UPRR Ballast Train

steve24944 (4-2):

A few years back there were a couple of surprise bad Powder River Basin derailments in short order that the NTSB attributed to coal dust buildup on and in the ballast of the tracks. So, the PRB railroads cleaned their ballast.

On the line in question, a branch southeast of Grand Junction, that line may (“may”) now have ballast buildup on it, even as little coal trains there is on that branch. While I am uncertain as to exactly what the questioned train is, I would say a ballast cleaning train would be a good bet.

Take care,

K.P.

https://www.plassertheurer.com/en/machines-systems/ballast-bed-cleaning-rm-80-uhr-n.html

Ballast Cleaning

Thanks for posting that. Now I see how ballast cleaning works.

Steve

Went to Delta today. 11:30 the full train was still there. Left town at 2:30 and the 2 Locomotives were gone, but the rest of the train was still sitting there.

Steve

We had CSX doing ballast cleaning here a couple weeks ago. it was a contract job by Loram. The big difference from the machines shown here was it had 2 rotating scoups on each side and only cleaned ballast located from under rail to ouside of ballast. No additional ballast carried however some new had been distributed prior to cleaning.
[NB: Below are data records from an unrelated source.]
NCCN(ads) → 2 CN(ads) on Rh(211) | rev-vdW-DF2 (remark: not checked against measurements) | reaction energy for separately adsorbed reactants and products: -1.85 eV
the reaction OOH* → O2* + H* on Cu(111) | r2SCAN+rVV10//rev-vdW-DF2 (remark: not checked against measurements) | reaction energy for separately adsorbed reactants and products: 0.37 eV
C2H5(ads) → CH3CH(ads) + H(ads) on Si-terminated RhSi(011) (MnP type, axes b < a < c) | optB88-vdW//rev-vdW-DF2 (remark: not checked against measurements) | reaction energy for separately adsorbed reactants and products: 0.73 eV
NH2/NH-terminated amorphous Si3N4 (4.3 NH2/nm², 4.3 NH/nm²), reaction N-H* + AlCl3 → N-AlCl2* + HCl, 1.16 nm² surface unit cell | ωB97M-V//r2SCAN+rVV10 (remark: not checked against measurements; its edge-sharing tetrahedra may be unusually reactive; one patch of a glass that a learned potential made; the adsorbed by-product has given its proton to another atom; the slab has a lower form) | reaction energy with the products still adsorbed, referenced to the separated reactants: -1.85 eV | energy of desorption of the volatile product: 0.81 eV
the reaction NH3* + F* → NH2* + HF* on Mo(111) | optB88-vdW//rev-vdW-DF2 (remark: not checked against measurements) | reaction energy for separately adsorbed reactants and products: 0.90 eV
Si(100)-(2×1), with one Cl on each dimer atom, etch step (*Ge)2(*SiCl)SiCl → the surface without it + SiCl2(g) (SiCl2 leaving, with its neighbour's Cl; Ge in place of two of the site's Si neighbours), 1.18 nm² cell | rev-vdW-DF2//r2SCAN+rVV10 (remark: r2SCAN+rVV10 missed its lab check on desorption; for the first to leave a perfect terrace) | reaction energy to the separated products: 4.40 eV | E_des(product): 0.53 eV
the reaction Co(CO)2(NO)* → Co(CO)(NO)* + CO* on Co(0001) | rev-vdW-DF2 (remark: this method puts whole depositions too far uphill; a ligand is bound by another atom than usual) | reaction energy for separately adsorbed reactants and products: -0.32 eV
bare (0001) face of ruthenium, reaction SiMe3(NHSiMe3) → hmds* + H* (by N-H scission; SiMe3(NHSiMe3) = hexamethyldisilazane), 1.01 nm² surface unit cell | rev-vdW-DF2//r2SCAN+rVV10 (remark: not checked against measurements) | E(adsorbed products) − E(separated reactants), with the surface annealed: -0.65 eV
the reaction C2H5* → CH3CH* + H* on Al/Rh-terminated RhAl(110) | rev-vdW-DF2 (remark: not checked against measurements) | reaction energy for separately adsorbed reactants and products: 0.09 eV
the reaction SiHCl2* → SiHCl* + Cl* on W(110) | rev-vdW-DF2 (remark: not checked against measurements) | reaction energy for separately adsorbed reactants and products: -0.98 eV
a-SiO2 with an OH site density of 4.1 sites/nm², reaction [C7H17NO2Si]H* + Hf(NMe2)4 → [C7H17NO2Si]Hf(NMe2)3* + HNMe2 (Hf(NMe2)4 = tetrakis(dimethylamido)hafnium) at a full inhibitor layer of (3-aminopropyl)triethoxysilane (bound by APTES + H* → SiC7H18NO2* + C2H6O; 1.4 per nm²), less one molecule per cell,, 1.45 nm² surface unit cell | ωB97M-V//r2SCAN+rVV10 (remark: not checked against measurements; one patch of a glass that a learned potential made; other bonds change too; the slab has a lower form) | reaction energy with the products still adsorbed, referenced to the separated reactants: -1.11 eV | overall reaction energy, separated reactants to separated products: -0.30 eV
reaction Al(N(CH3)2)2* → Al(N(CH3)2)* + N(CH3)2* on Al-terminated Al3Ta(110) | rev-vdW-DF2 (remark: this method puts whole depositions too far uphill) | reaction energy for separately adsorbed reactants and products: 0.50 eV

DFT results

SCAN run on cubic IrCd₂ [Fm3̄m, no. 225] finished: average DOS within approximately ±0.2 eV of the Fermi level = 0.458 states/eV per atom, average Fermi velocity = 5.875 10⁵ m/s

Calculated properties

Task: estimate the DFT (PBEsol) result for monoclinic Ag₂ZnSnS₃Se (Cm).
Answer: Hill shear modulus 17.99 GPa, Hill Young's modulus E_H 49.26 GPa, Voigt-Reuss-Hill Poisson ratio ν_VRH 0.369, longitudinal sound speed in the polycrystalline material 4.092 km/s, transverse wave speed c_T in a polycrystalline solid 1.862 km/s and Debye temperature from elastic wave velocities 219.7 K

Task: estimate the GFN1-xTB (tight binding) result for monoclinic Al₂In₂NP₂As (Pm).
Answer: Hill shear modulus 24.73 GPa, Hill Young's modulus E_H 66.19 GPa, maximum zone-centre phonon frequency ω_max of the modelled cell 514.0 cm-1, energy of mixing ΔE_mix (reference states: Al₄NP₂As and In₄NP₂As, both in space group Pm) -228.7 meV/atom, Voigt-Reuss-Hill Poisson ratio ν_VRH 0.338 and empirically predicted hardness H_V 3.735 GPa

Q: What does GFN1-xTB (tight binding) give for rhombohedral Pb₄CdTe₅ (R-3m)?
A: The Hill shear modulus is 28.09 GPa, the Hill Young's modulus E_H is 75.20 GPa, the C11 is 118.5 GPa, the C12 is 47.04 GPa, the C13 is 68.31 GPa and the C33 is 93.40 GPa.

Task: estimate the SevenNet-l3i5+D3(BJ) (machine-learned potential) result for cubic LiAg₃HfSe₄ (P-43m).
Answer: Hill shear modulus 10.16 GPa, Hill Young's modulus E_H 27.58 GPa, C11 50.04 GPa, C12 23.36 GPa, C44 8.46 GPa and Voigt-Reuss-Hill Poisson ratio ν_VRH 0.357

Task: estimate the PET-OMAD-S+D3(BJ) (machine-learned potential) result for trigonal SrSbAsO₆ (P312).
Answer: Hill shear modulus 49.69 GPa, Hill Young's modulus E_H 129.1 GPa, C11 247.5 GPa, C12 113.3 GPa, C13 58.72 GPa and C33 112.2 GPa

Q: What does PET-OMat-S (machine-learned potential) give for AlB3As2P2 (Fmm2)?
A: The Hill shear modulus is 87.97 GPa, the Hill Young's modulus E_H is 211.5 GPa, the maximum zone-centre phonon frequency ω_max of the modelled cell is 687.4 cm-1, the energy of mixing ΔE_mix (reference states: B₂AsP and Al₂AsP, both in space group P-4m2) is 171.0 meV/atom, the Voigt-Reuss-Hill Poisson ratio ν_VRH is 0.202 and the empirically predicted hardness H_V is 13.28 GPa.

Q: What does PBEsol+D3 give for trigonal MgCdZnO₃ (P3m1)?
A: The Hill shear modulus is 22.59 GPa, the Hill Young's modulus E_H is 63.71 GPa, the C11 is 158.8 GPa, the C12 is 96.38 GPa and the C13 is 86.16 GPa.

Task: estimate the DFT (PBEsol) result for monoclinic Mg₂Hg₄Te₅Se (Cm).
Answer: Hill shear modulus 13.07 GPa, Hill Young's modulus E_H 35.41 GPa, maximum zone-centre phonon frequency ω_max of the modelled cell 274.8 cm-1, energy of mixing ΔE_mix (reference states: MgHg₂Te₃ and MgHg₂Se₃, both in space group Imm2) -5.266 meV/atom, Voigt-Reuss-Hill Poisson ratio ν_VRH 0.354 and longitudinal sound speed in the polycrystalline material 2.966 km/s

Task: estimate the DFT (PBEsol) result for cubic LiCaZrAu (F-43m).
Answer: Hill shear modulus 31.35 GPa, Hill Young's modulus E_H 81.67 GPa, C11 106.1 GPa, C12 50.34 GPa, C44 33.89 GPa and Voigt-Reuss-Hill Poisson ratio ν_VRH 0.303

Q: What does PET-OMat-S (machine-learned potential) give for NiCu2Sn4 (C2/m)?
A: The Hill shear modulus is 29.81 GPa, the Hill Young's modulus E_H is 79.44 GPa, the Voigt-Reuss-Hill Poisson ratio ν_VRH is 0.332, the longitudinal sound speed in the polycrystalline material is 3.835 km/s, the transverse wave speed c_T in a polycrystalline solid is 1.922 km/s and the Debye temperature from elastic wave velocities is 238.8 K.

Task: estimate the DFT (PBEsol) result for monoclinic PbSnSSe (P2₁/m).
Answer: Hill shear modulus 31.07 GPa, Hill Young's modulus E_H 78.68 GPa, Voigt-Reuss-Hill Poisson ratio ν_VRH 0.266, longitudinal sound speed in the polycrystalline material 3.734 km/s, transverse wave speed c_T in a polycrystalline solid 2.107 km/s and Debye temperature from elastic wave velocities 235.8 K

Task: estimate the PET-OMat-S (machine-learned potential) result for hexagonal NaZnP (P6₃/mmc).
Answer: Hill shear modulus 25.07 GPa, Hill Young's modulus E_H 62.13 GPa, Voigt-Reuss-Hill Poisson ratio ν_VRH 0.239, longitudinal sound speed in the polycrystalline material 4.809 km/s, transverse wave speed c_T in a polycrystalline solid 2.816 km/s and Debye temperature from elastic wave velocities 337.5 K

A

As far as known tamper has not resurfaced the section yet.

What you observed was a ‘shoulder ballast cleaner’. It only cleans the ballast shoulder at the ends of the ties. Because the ballast under the ties is not disturbed, no tamping is required for the track to maintain its line. Cleaning the ballast shoulder promotes drainage of water away from the ballast that keeps the track in line.

Didn’t UP and BNSF have an argument over whom was supposed to clean the ballast under the Powder River Basin trackage of coal dust? After it rained heavily and the years and years of accumulated coal dust in the ballast caused issues with the track alignment, causing them to issue slow orders all over the place.

That is what we thought at first but it had an arm that extended under the cross ties to drag out ballast from the rail to the end of the ties. We could see the cleaned ballast fall between the ties and also along the shoulders. A small rotating broom followed after the ballast droppped to trim the ballast.

If ballast under the track is disturbed there will be a 10 MPH slow order on the track until a specified amount of tonnage passes over the track. The slow order may be raised to 25 MPH if MofW takes no exceptions to the track. The speed will reamain at 25 MPH for a specified number of days before being raised to track speed. Not being MofW I am not sure of the amount of tonnage and the number of days the slow orders are to remain in effect.

Our speed progressions are 15, 30, 45, 60 than normal. (Our maximum speed is 70, which is mostly intermodal and autoracks.)

There have been a time or two when on a loaded coal or grain train, we were purposely crossed over to help meet the tonnage requirement.